Chase adventure and interestingness, not salary and title. This might be controversial with some, for whom salary and title are critical. So be it. We’re ridiculously well paid in this industry, even at the entry level. I’ve had a varied career, from technical writing to QA to engineering. I’ve said yes to, or chased after, things that sounded like would be challenging and interesting, and therefore fun. The money and positions have come to me in time. I might have gotten them a lot faster had I chased after them instead. What I got was a fascinating career and a great deal of personal and professional growth. I regret a couple choices, and a couple other choices totally didn’t work out for me. But there’s so much opportunity in this industry (even though the downturn we’re living through has tightened that up for now) that you can recover from that.
Challenge yourself to stretch past your natural tendencies. I loved it back in the waterfall days that I could pick up a big assignment and go work on it alone for weeks. Frankly, I still would love to do that. Those days were always so comfortable – come to the office, get some coffee, put on headphones, and chip away at my assignment all day. What I didn’t understand was that it kept me off everybody’s radar. I’m not a highly competitive person. I mostly want everyone to get along and work together. But unfortunately for me, there are times when you need to be competitive to keep your job, such as when a company has a rough time financially. I had to figure out how to show visible value all the time so that the sentiment was, “well, we can’t let Jim Grey go, he gets so much good stuff done.”
Understand that different social classes have different ideas about how the world works. I grew up working class, blue collar. We work in a white-collar industry. Because of my background, I thought that if I worked hard and did good work, I would rise. That was true for my dad, who rose from factory floor, to quality control, to quality manager, and finally plant manager. But in a white-collar world, it’s far more about relationships and power than about your work. I still struggle with this lesson. I still want it to be about my work. But it wasn’t until I built relationships and power that I was able to reach the Director level. If I ever want to make the VP level, I have even more work to do there.

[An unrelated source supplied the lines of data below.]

Relaxed structures from a DFT study of C on O's site in a stack of amorphous SiO2 between Mo(110) electrodes with 1.8 more O per nm²

They can include metastable forms and reference structures, such as a clean host or a free molecule. Learned potentials proposed many of the starting structures, and made any amorphous part.

A periodic cell (CMo80O87Si42), relaxed in r2SCAN:
210
Lattice="10.3305 0 0 -0.961 10.8722 0 0.6395 -0.0669 28.3016" pbc="T T T"
Mo 0.259 2.475 0.005
Mo 8.018 3.121 0.046
Mo 2.793 4.318 0.042
Mo 5.128 6.466 0.028
Mo 2.472 7.215 0.048
Mo 7.398 8.575 0.046
Mo -0.441 10.707 0.049
Mo 8.179 0.496 0.124
Mo 2.967 1.738 0.103
Mo 5.338 3.799 0.052
Mo 7.766 5.9 0.108
Mo -0.089 7.806 0.069
Mo 2.122 9.879 0.148
Mo 4.405 0.016 2.174
Mo 9.39 1.407 2.22
Mo 6.749 2.12 2.235
Mo 4.161 2.754 2.236
Mo 1.47 3.452 2.217
Mo 9.164 4.127 2.231
Mo 6.532 4.811 2.216
Mo 3.893 5.491 2.186
Mo 1.234 6.156 2.242
Mo 8.926 6.833 2.202
Mo 6.253 7.545 2.179
Mo 3.647 8.197 2.229
Mo 1 8.892 2.232
Mo 8.703 9.552 2.183
Mo 6.035 10.277 2.187
Mo 1.697 0.748 2.27
Mo 5.581 1.07 4.449
Mo 2.92 1.738 4.448
Mo 7.984 3.107 4.441
Mo 2.685 4.462 4.446
Mo 7.723 5.838 4.438
Mo 5.074 6.509 4.435
Mo 2.45 7.185 4.447
Mo 7.475 8.561 4.434
Mo 4.853 9.219 4.436
Mo 8.208 0.408 4.451
Mo 0.269 2.445 4.484
Mo 5.327 3.792 4.466
Mo 0.037 5.159 4.476
Mo -0.196 7.874 4.453
Mo 2.209 9.91 4.467
Mo -0.453 10.605 4.467
Mo 4.381 0.031 6.614
Mo 6.523 4.809 6.637
Mo 6.304 7.551 6.639
Mo 1.694 0.75 6.717
Mo 6.754 2.099 6.742
Mo 4.105 2.751 6.691
Mo 1.469 3.447 6.685
Mo 9.152 4.15 6.697
Mo 3.861 5.514 6.678
Mo 1.24 6.158 6.726
Mo 8.903 6.878 6.674
Mo 3.656 8.184 6.69
Mo 1.025 8.886 6.657
Mo 8.697 9.59 6.707
Mo 6.036 10.245 6.701
Mo 9.389 1.422 6.752
Mo 3.009 1.639 8.784
Mo -0.015 5.101 8.801
Mo 7.703 5.897 8.806
Mo 5.155 6.504 8.783
Mo 4.864 9.317 8.769
Mo 2.243 9.937 8.788
Mo 8.282 0.409 8.895
Mo 0.217 2.551 8.938
Mo 7.876 3.207 8.943
Mo 5.204 3.924 8.858
Mo -0.235 7.91 8.854
Mo -0.402 10.426 8.893
Mo 5.6 1.158 8.956
Mo 2.588 4.375 8.963
Mo 2.529 7.279 8.955
Mo 7.376 8.621 8.999
O 1.878 2.711 10.035
C 6.314 2.633 10.258
O 9.36 6.284 10.303
O 9.826 0.631 10.421
O 4.213 6.845 10.605
Si 1.244 8.646 10.827
Si 4.328 5.213 10.912
O 7.112 8.354 10.906
O 2.723 4.928 11.315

When you deliver work you’re really proud of, you’ve almost certainly done too much and taken too long. I have a bit of a perfectionist streak. I want to do my work well and thoroughly. It took me a long time to learn that when I do that, it’s for me, not for the company. When I’ve reached 60-80% of the thing being as good as I want, I’ve probably done enough.
The software we are building right now will one day be decommissioned and not be used anymore, probably before your career is over. I’ve lost track of all of the software I’ve delivered that isn’t running anywhere anymore. Some of that is because my career is 35 years long. But even some of the software I worked on five or ten years ago isn’t running anymore. This is another good reason to build small increments, just good enough, get them out there, and iterate from there. Anything more and you’ve overbuilt some software that isn’t going to run forever anyway.